Question

Draw a rough sketch of the curve \( y = \sqrt{x} \). Using integration, find the area of the region bounded by the curve \( y = \sqrt{x} \), \( x = 4 \), and the x-axis, in the first quadrant.

Hint:

When finding the area under curves, set up the definite integral with the appropriate limits of integration and apply the power rule for integration.

Answer 1

The curve is \( y = \sqrt{x} \), which is the upper half of a parabola.

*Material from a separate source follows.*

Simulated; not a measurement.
{"formula": "Y5Ru2", "space_group": "C2/c", "property": "dilute substitutional solute", "of": {"solute": "Ca"}, "method": {"name": "r²SCAN supercell, relaxed in a fixed cell and corrected for its strain", "program": "dft", "known_error": "In pure non-magnetic metals, plain r²SCAN missed 22 measured heats of solution by 0.13 eV on average and up to 0.5, 32 changes of volume by 0.6 Å³ and up to 3.8, with transition metals' the worst, and 18 bindings with a vacancy by 0.07 eV and up to 0.2, and all three heats at saturation were 0.3 to 0.7 eV too high; no compound was checked."}, "notes": ["One atom of Ca took the place of one of Y or Ru in a supercell of 56 atoms that repeats every 9.7 Å, and the atoms were relaxed in the fixed cell. Each of four unlike sites was calculated.", "An element's sites are numbered in the order in which the structure lists them."], "structure": {"cell": {"a": 15.847, "b": 6.387, "c": 7.271, "beta": 97.19}, "sites": [["Y", "4e", 0, 0.0766, 0.25], ["Y", "8f", 0.0935, 0.3905, 0.9114], ["Y", "8f", 0.2156, 0.0759, 0.3154], ["Ru", "8f", 0.1113, 0.2164, 0.5767]], "relaxed_in": "r²SCAN", "starting_structure": "a calculated one from the Materials Project"}, "values": {"replaces": "Y", "site": ["Y", "8f", 0.0935, 0.3905, 0.9114], "heat_of_solution_from_its_element_eV": 0.3, "chemical_potential_of_the_replaced_atom_for_that_heat_from_its_element_eV": -0.26, "heat_of_solution_at_saturation_eV": 0.3, "change_of_volume_Å3_per_solute_atom": 1.8}, "ground_state": {"method": "r²SCAN", "program": "dft", "energy_above_hull_meV_per_atom": 0, "magnetic_order": "none"}, "notes_on_the_results": {"notes": ["Its heat of solution on Y2 is 0.30 eV, counted from fcc Ca (space group Fm-3m). That is for the growth of the host that favours the solute most, with a chemical potential, counted from the element at 0 K, of −0.26 eV for Y, in equilibrium with solid Y₇Ru₃ (structure by analogy). The heat would be 0.30 eV on Y3, 0.42 eV on Y1 and 2.43 eV on Ru, in the growth that favours each. So those differences needn't be site preferences. The Ca prefers the site of Y2 to that of Ru by 2.58 eV where the host is grown poorest in Y, and the site of Y2 to that of Ru by 1.95 eV where it is poorest in Ru. None of the compounds of Ca that were calculated would form first in that growth, so the heat at saturation is the same. The higher the heat at saturation, the less dissolves.", "With the Ca on Y2, relaxing moves the nearest atoms: 2 Ru by 0.10 Å outwards on average. The Ca ends 0.05 Å off the site, and as nearest neighbours has 2 Ru at 2.86 Å. By the cell's stress and the host's bulk modulus, each atom of Ca would swell the crystal by 1.8 Å³, or 7% of a mean atom's volume. This state has no moments, and no run started with one on the solute.", "On Y3 the Ca would change the volume by +2.3 Å³, and has 3 Ru at 2.94 to 3.19 Å and 1 Y at 3.39 Å. On Y1 it would change the volume by +3.3 Å³, and has 4 Ru at 3.01 to 3.06 Å and 4 Y at 3.38 to 3.51 Å. On Ru it would change the volume by +24.5 Å³, and has 8 Y at 3.06 to 3.64 Å.", "No site between the atoms was calculated. Each cell was relaxed again after the Ca had been pushed 0.3 Å off its place, so that no symmetry could hold it. That gained no more than 0.02 eV. A lower form may still have been missed. Zero-point motion and the entropy of vibrations are left out."]}, "run_times": {"this_property": ["Choice of a supercell: 3 s on 16 vCPUs (AMD EPYC).", "r²SCAN single point, 11 runs: from 60 s (14 atoms, 432 k-points) to 7.2 min (56 atoms, 16 k-points, spin-polarised) on 16 vCPUs, summing to 38 min.", "r²SCAN relaxation in a fixed cell, 12 runs (56 atoms, 16 k-points): from 62 s (4 steps) to 2.7 min (5 steps) on 16 vCPUs (Intel Xeon), summing to 23 min.", "Together these used 16 vCPU-hours.", "Its runs, timed or not, include those on the perfect crystal, but not any shared ones behind its elements' energies and its competing phases."]}}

The area under this curve from \( x = 0 \) to \( x = 4 \) can be found using the following definite integral: \[ A = \int_0^4 \sqrt{x} \, dx \] We know that: \[ \sqrt{x} = x^{1/2} \] So, the integral becomes: \[ A = \int_0^4 x^{1/2} \, dx \] Now, we can integrate: \[ A = \left[ \frac{2}{3} x^{3/2} \right]_0^4 \] Substituting the limits of integration: \[ A = \frac{2}{3} \left( 4^{3/2} - 0^{3/2} \right) \] Since \( 4^{3/2} = 8 \), we get: \[ A = \frac{2}{3} \times 8 = \frac{16}{3} \] Therefore, the area of the region is \( \frac{16}{3} \, \text{square units}. \)